→ **What you will do**:
(1) List every expression in big-O notation that appears in the forum thread on finding all descendants of every tree node.
(2) Using the forum thread on finding all descendants of every tree node, answer these questions in full sentences.
(a) In which two forms may the tree be stored?
(b) About how many nodes does the tree have on a practical level?
(c) Which two numbers does the reply propose storing for each node in the tree?

8

I'm looking for the most efficient algorithm to take a tree (stored as either a list of edges; OR as a list of mappings from parent node to a list of child nodes); and produce, for EVERY node, a list of all nodes descended from it (leaf level and non-leaf level).

The implementation must be via loops instead of recusion, due to scale; and should ideally be O(N).

This SO question covers a standard reasonably obvious solution for finding the answer for ONE node in a tree. But obviously, repeating that algorithm on every tree node is highly inefficient ( off the top of my head, O(NlogN) to O(N^2) ).

The tree root is known. The tree is of absolutely arbitrary shape (e.g. not N-nary, not balanced in any way, shape or form, not uniform depth) - some nodes have 1-2 children, some have 30K children.

On a practical level (though it shouldn't affect the algorithm) the tree has ~100K-200K nodes.

5

If you actually want to PRODUCE every list as different copies, you cannot hope to achieve better than n^2 space in the worst case. If you just need ACCESS to each list:

I would perform an in-order traversal of the tree starting from the root:

http://en.wikipedia.org/wiki/Tree_traversal

Then for each node in the tree store the minimum in-order number and maximum in-order number in its subtree (this is easily maintained through recursion -- and you can simulate that with a stack if you wish).

→ **Data listing**:
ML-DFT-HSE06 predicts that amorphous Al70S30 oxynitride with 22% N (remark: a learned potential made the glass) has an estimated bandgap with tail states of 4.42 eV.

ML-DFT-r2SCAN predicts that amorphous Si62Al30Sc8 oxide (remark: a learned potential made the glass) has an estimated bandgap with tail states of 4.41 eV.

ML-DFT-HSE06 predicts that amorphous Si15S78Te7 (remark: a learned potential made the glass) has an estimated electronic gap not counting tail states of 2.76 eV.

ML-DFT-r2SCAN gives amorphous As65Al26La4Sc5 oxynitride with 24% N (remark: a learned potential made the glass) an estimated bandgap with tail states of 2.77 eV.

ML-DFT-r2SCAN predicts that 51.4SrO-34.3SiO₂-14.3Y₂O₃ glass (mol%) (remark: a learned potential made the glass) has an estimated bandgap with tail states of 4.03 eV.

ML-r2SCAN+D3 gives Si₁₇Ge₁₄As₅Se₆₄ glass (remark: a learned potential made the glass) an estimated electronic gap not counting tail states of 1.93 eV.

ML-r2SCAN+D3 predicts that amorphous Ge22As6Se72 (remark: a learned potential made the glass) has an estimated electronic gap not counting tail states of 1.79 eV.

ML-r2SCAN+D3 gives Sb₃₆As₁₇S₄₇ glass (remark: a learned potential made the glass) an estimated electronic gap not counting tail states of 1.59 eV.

→ **Solutions**:
(1) The expressions in big-O notation are O(N), O(NlogN) and O(N^2).

(2)
(a) The tree may be stored as a list of edges or as a list of mappings from parent node to a list of child nodes.
(b) The tree has about 100K-200K nodes.
(c) The reply proposes storing the minimum in-order number and the maximum in-order number in the node's subtree.